I am reading Differential Forms in Algebraic Topology by Bott & Tu. The authors constructed the global angular form $\psi$ for an oriented $k$-sphere bundle $E$ over a smooth manifold $M$. It has the properties:
- $\psi$, when restricted to each fiber, is the generator for the top cohomology of the fiber. To be more precise, $\psi|_{E_p}$ is a closed $k$- form and $\int_{E_p}\psi|_{Ep}=1$. The integral makes sense since the sphere bundle is oriented.
- $d\psi=-\pi^*(e)$, where $\pi:E\to M$ is the natural projection and $e=e(E)$ is the Euler class of the sphere bundle.
The global angular form is clearly not uniquely characterized by the above two properties. For any closed form $\eta$ on $M$, $\psi+\pi^*(\eta)$ will satisfy 1 and 2 if $\psi$ does. Note that $\psi$ is in general not closed, hence does not represent a cohomology class. Now my question is:
To what extent is the global angular form of an oriented sphere bundle unique, satisfying 1 and 2 above?

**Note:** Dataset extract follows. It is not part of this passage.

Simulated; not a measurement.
{"formula": "Ca3Pd2P4", "space_group": "C2/m", "property": "orbital make-up of the electronic states", "method": {"name": "r²SCAN, with Löwdin's projections of the states", "program": "our DFT code", "known_error": "In our tests on 61 crystals, our DFT code and VASP agreed within 0.05 eV on a centre and 1 point on a share nine times in ten, but another choice of orbitals often changes a share by 10 to 60% of itself, and typically moves a centre by 0.1 eV, or by 0.3 for an early metal's d and 0.7 for a metal's p."}, "notes": ["Our DFT code projects the states on free atoms' orbitals, made orthogonal by Löwdin's method, and our own script averages over energy, so counts and shares are approximate.", "A shell's centre is the mean energy of the middle 80% of its filled states, over all its element's atoms, and its marks are the means around their 10% and 90% points. Its count includes its share of the bonds, so a formally empty shell has one too.", "Energies are from the Fermi level, and states are counted down to −12 eV, or −17 for P 3p. A shell may have gaps between its marks, so its centre is a mean and needn't be a level. Weight in a distant band can pull a mark far out, and the centre too.", "Densities of states are of both spins, and are converged to about 5%, except beside narrow peaks and in dips. Those at the Fermi level are averaged over about 0.1 eV, so beside a steep edge they take in its tail.", "The rest of the states lies in shells that aren't named, such as most elements' outer s, or in no orbital, as between the atoms. Most metals' empty p shells aren't projected on, so their neighbours' counts and shares take in part of that weight.", "The empty d shell of Ca is projected on for the shares, and not for the counts.", "The d shell of Ca is wide enough to take in part of the neighbours' states, so its weight at the Fermi level can be too high."], "structure": {"cell": {"a": 10.723, "b": 4.12, "c": 7.989, "beta": 99.3}, "sites": [["Ca", "2a", 0, 0, 0], ["Ca", "4i", 0.3352, 0, 0.3314], ["Pd", "4i", 0.389, 0, 0.7209], ["P", "4i", 0.054, 0, 0.3919], ["P", "4i", 0.277, 0, 0.9449]], "relaxed_in": "r²SCAN", "starting_structure": "a calculated one from the Alexandria database"}, "values": {"filled_shells": {"Pd 4d": {"electrons_per_atom": 9.4, "centre_eV": -3.55, "lower_mark_eV": -5.3, "upper_mark_eV": -1.8}, "P 3p": {"electrons_per_atom": 4.1, "centre_eV": -3.72, "lower_mark_eV": -7.1, "upper_mark_eV": -0.8}}, "states_at_the_fermi_level_per_eV_per_atom": 0.34, "mean_states_per_eV_per_atom_in_ranges_from_the_fermi_level": {"−1.5 to 0 eV": 0.41, "−0.3 to 0 eV": 0.39, "0 to 0.3 eV": 0.24, "0 to 1.5 eV": 0.2}, "shares_at_the_fermi_level_percent": {"P 3p": 51, "Ca 3d": 21, "Pd 4d": 19, "the rest": 8}, "states_at_the_fermi_level_per_eV_per_atom_of_its_element": {"Ca 3d": 0.22, "Pd 4d": 0.29, "P 3p": 0.4}}, "ground_state": {"method": "r²SCAN", "program": "our DFT code", "energy_above_hull_meV_per_atom": 10, "magnetic_order": "none"}, "notes_on_the_results": {"notes": ["Within 1.5 eV of the Fermi level the density of states, per eV and atom and averaged over about 0.1 eV, is highest (0.61) at −1.35 eV. Within 1.5 eV of the Fermi level it is lowest (0.065) at +0.80 eV."]}, "run_times": {"this_property": ["Our DFT code, r²SCAN single point with density of states, 2 runs (9 atoms, 405 k-points, 2,601-point k-mesh for the density of states): 34 to 35 s each on 16 vCPUs (AMD EPYC).", "Of these, the runs added for the analysis of the shells (methods run: r²SCAN) used 9.3 vCPU-minutes.", "Of these, the runs added for the analysis of the Fermi level (methods run: r²SCAN) used 9.1 vCPU-minutes.", "A calculation may also rest on runs that weren't added for it."]}}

Since the global angular form is in some sense choosing a polar coordinate system for each fiber and the Euler class indicates the obstruction against this. (I am sorry for my imprecision at this point. I may need some help here.) So I have conjectured the following proposition:
With notations as above. Let $\omega$ be a $k$-form on $E$ such that
- $\omega$ restricts to the generator of the top cohomology of each fibre and
- $d\omega=\pi^*(\eta)$ for some closed form $\eta$ on $M$.
Then $\eta$ is the Euler class of the sphere bundle.
Can someone prove of disprove this proposition? Any comment on the intuitive understanding of the global angular forms is appreciated. Thanks!